Where To Find The Best Analysis Of This Election Cycle

So far, the single best commentator on the current election cycle and its potential aftermath is the attorney Robert Barnes, who by his account for much of his life has had a sideline of betting on elections. He doesn't have a blog, he doesn't normally write for independent media, and he doesn't have his own YouTube channel.

However, he regularly appears in joint YouTube videos with Richard Barris, an independent pollster and under-the-radar pundit who has a YouTube channel called People's Pundit Daily.

Barnes also appears in joint YouTube videos with a Montreal attorney on a channel called Viva Frei. Before the current election cycle, Barnes also offered insights there into well-publicized cases involving the Covington, KY Catholic schoolboys and General Michael Flynn.
The Viva Frei commentator, as in the video above, also offers independent commentary on the current election cycle without Barnes.

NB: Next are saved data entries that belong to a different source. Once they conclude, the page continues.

Calculated properties

Ca-doped SrZrO3 perovskite (4 Ca replacing Sr per 8 f.u.), quasi-random site occupation (one cell), zero-stress geometry by DFT-PBEsol (remark: not checked against measurements; the perovskite cell's tilts and polarity may come from its cation order) => energy measured from the phase-separated perovskites 0.5 SrZrO3 + 0.5 CaZrO3 48.3 meV per formula unit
compound; space group; case; theory; enthalpy of formation [eV per atom]; observed
β-BaZn2As2; -; -; r²SCAN; -0.81; -
Hf6RuBe22; Fm-3m, no. 225; -; r²SCAN; -0.24; -
FeRh2Zn; Fm-3m, no. 225; -; r²SCAN; -0.40; -
cubic lanthanum titanium trioxide; Pm-3m, no. 221; -; r²SCAN; -3.46; -
Re2Al; I4/mmm; -; r²SCAN; -0.31; -
BaAu2H2; R3m; -; GGA-PBEsol; -0.39; -
MgCdPb; P4mm, no. 99; -; r²SCAN; -0.04; -
AgGeBr3; R3c, no. 161; -; r²SCAN+rVV10; -0.49; -
HgSb2S4; C2/m, no. 12; -; r²SCAN+rVV10; -0.25; -
silver tetrachloroaurate; I-4, no. 82; -; optB86b-vdW; -0.48; -
LiHf3N4; R-3m, no. 166; -; r²SCAN; -1.75; -
lithium potassium tungstate; P6_3, no. 173; -; r²SCAN; -2.39; -
palladium disulfide; Pbca, no. 61; -; HSE; -0.40; formation enthalpy -81.2 kJ/mol, or -0.281 eV/atom (298 K)
LiZnGa; Imm2, no. 44; -; GGA-PBEsol; -0.19; -
Bi5CuS8; C2/m, no. 12; -; r²SCAN+rVV10; -0.41; -
Hg3ZrTe2Br6; R-3m, no. 166; no spin; r²SCAN+rVV10; -0.92; -
ZnSb2O3Cl2; R32, no. 155; -; r²SCAN+D4; -1.38; -
NaSnP; P63mc; -; r²SCAN+rVV10; -0.36; -
K3Au3As2; R-3m, no. 166; -; r²SCAN+rVV10; -0.54; -
TaPdAu; Pmmm, no. 47; -; r²SCAN; -0.31; -
Tc2Ir3Pt; Amm2, no. 38; -; r²SCAN; -0.20; -
LuHg2; P6/mmm, no. 191; -; r²SCAN+rVV10; -0.41; -
KAg3O2; Fd-3m, no. 227; -; r²SCAN; -0.41; -
chromium phosphide; Pnma, no. 62; -; r²SCAN; -0.57; formation enthalpy -0.643 eV per atom (give or take 0.044, at 298 K, by chemical transport)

However, for the past several days, Barnes has gone silent, which suggests he's very busy with something. Another attorney who's given good recent commentary on the current state of legal play is Robert Gruler on the YouTube channel of R&R Law Group, a criminal defense practice in Arizona.

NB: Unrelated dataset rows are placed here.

Simulation summary

| formula | space group | system | measured | method | remark | computed band gap [eV] |
|---|---|---|---|---|---|---|
| eta2-AlCu | C2/m | +3% biaxial strain in the (001) plane | unstrained AlCu (C2/m): band gap 0 eV (metallic, no gap) | WC | - | 0.00 |
| tin lead germanide (SnPbGe2) | Pmn21 | -3% biaxial strain in the (001) plane, other dimensions held | - | DFT (PBE) | - | 0.00 |
| δ′-Al3Li | Pm-3m | -0.75% uniaxial strain along [111] | - | DFT (PBE) | - | 0.00 |
| TiNbN2 | P4/mmm | - | - | rSCAN | - | 0.00 |
| lead tin oxide (PbSnO3) | Amm2 | - | PbSnO3 (Fd-3m): band gap 2.8 eV (powder, UV-vis diffuse reflectance) | GW (G0W0 from PBE) | - | 1.88 |
| ordered WGe0.6Si1.4 | Fmm2 | -2% uniaxial strain along [100] | - | DFT (PBE) | - | 0.00 |
| Mg4TiSnO8 | F-43m | - | - | hybrid DFT (HSE06) | - | 4.78 |
| hexagonal Rb3Sb | P63/mmc | -4.5% uniaxial strain along [1-100] | Rb3Sb (cubic, Li3Bi type, Fm-3m): band gap 1.0 eV (p-type) | PBE0@PBE | - | 1.24 |
| HgTe | P3221 | -2.25% uniaxial strain along [1-100] | unstrained HgTe (F-43m): band gap 0 eV (a semimetal, at an unstated temperature) | hybrid DFT (HSE06) | - | 0.81 |
| ruthenium tungsten nitride (RuWN2) | P4/mmm | on the lattice of ZrWN2 | - | WC | - | 0.00 |
| ordered AlP0.5As0.5 | P3m1 | - | - | GW (G0W0 from PBE) | - | 2.41 |
| Re-Co-Ga compound Re2CoGa | Fm-3m | on the lattice of Fe2CoGa | - | DFT (PBEsol) | - | 0.00 |
| beryllium zinc sulfide (BeZn3S4) | P3m1 | - | - | DFT (LDA) | - | 2.46 |
| Zn2GaSc3O8 | R-3m | - | - | WC | - | 2.91 |
| lanthanum bismuth aluminum oxide (LaBiAl2O6) | I-42m | - | - | revPBE | - | 2.60 |
| rock-salt BrRb | Fm-3m | - | band gap 7.4 eV (rocksalt) | GW (G0W0 from PBE) | - | 6.78 |
| scandium indium nitride (Sc5In2N7) | I4/mmm | -2.25% biaxial strain in the (001) plane | - | DFT (PBEsol) | doubtful: the gap is so narrow that the bands may be crossed or inverted | 0.03 |
| I2OSr2 | Cmmm | - | - | PW91 | - | 2.55 |
| Cu-Ag-Al compound Cu2AgAl | Fm-3m | - | - | DFT (PBE) | - | 0.00 |
| SSeSn | P-3m1 | - | SSeSn (alloy, P-3m1): band gap 1.59 eV (nanostructure, diffuse reflectance) | rev-vdW-DF2 | - | 0.00 |
| O2SeSrZr | P4/mmm | - | - | GW (G0W0 from LDA) | - | 3.05 |
| ordered W0.5Mo0.5Te2 | P-6m2 | - | - | GW (G0W0 from PBE) | - | 1.06 |
| barium calcium copper selenide (BaCaCu2Se4) | P4/mmm | on the lattice of SrCaCu2Se4 | - | DFT (PBEsol) | - | 0.00 |
| AlClInP | R3m | on the lattice of AuAlPCl | - | DFT (LDA) | - | 0.00 |
| hexagonal Ge2Sb2Te5 | P-3m1 | - | optical gap 0.5 eV (hexagonal) | hybrid DFT (HSE06) | - | 0.43 |
| LuAuGe | P63mc | +1.5% uniaxial strain along [11-20], other dimensions held | - | revPBE | - | 0.00 |
| tantalum niobium selenide (TaNbSe3) | P21/m | at 2 GPa | - | DFT (PBE) | - | 0.00 |
| BrInSe | Pnma | - | - | PBE0@PBE | - | 2.63 |
| HgBr | I4/mmm | -1.6% uniaxial strain along [100] | - | LDA (VWN) | - | 1.69 |
| aluminum tantalum oxide (AlTaO4) | P-4m2 | on the lattice of ScTaO4 | - | DFT (PBEsol) | - | 2.57 |
| yttrium titanium oxide (YTiO3) | R-3c | on the lattice of YAlO3 | unstrained YTiO3 (perovskite, Pnma): band gap 1.0 eV (Mott insulator) | DFT (PBE) | - | 0.00 |
| gallium aluminum nitride (Ga5AlN6) | R3 | - | - | DFT (PBE) | - | 2.09 |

There's a very good analyst of the specific legal actions under way in places like Michigan and Pennsylvania by a pseudonymous writer who goes by the name Shipwreckedcrew at the Red State blog, for instance here.

In trying to build my own model of events that can help me put things into place as they occur, I've started with a remark by Robert Barnes on Richard Baris's stream in the days immediately after the election that, although the Trump campaign can insist on recounts and recanvasses in the critical states, the level of manipulation has created a "mess" that can't be rectified by what might be called "point solutions". The problem goes beyond x votes miscounted in precinct y, or x * a votes miscounted in z precincts.

And even if the problem could theoretically be addressed by recanvass or recount, there's no time to accomplish this credibly before the elections can be certified and the electors vote on the president. Thus, while the Trump campaign may make a good-faith effort to accomplish this, the ony effective strategy will be either to have the US Supreme Court (or applicable state supreme courts) declare enough state elections invalid to result in neither presidential candidate receiving an electoral majority, with the outcome resolved in the House of Representatives -- or to have the state legislatures involved name their own slates of electors, as opposed to the slate elected in the invalid elections.

I'll have more to say on this view of the state of play as events develop.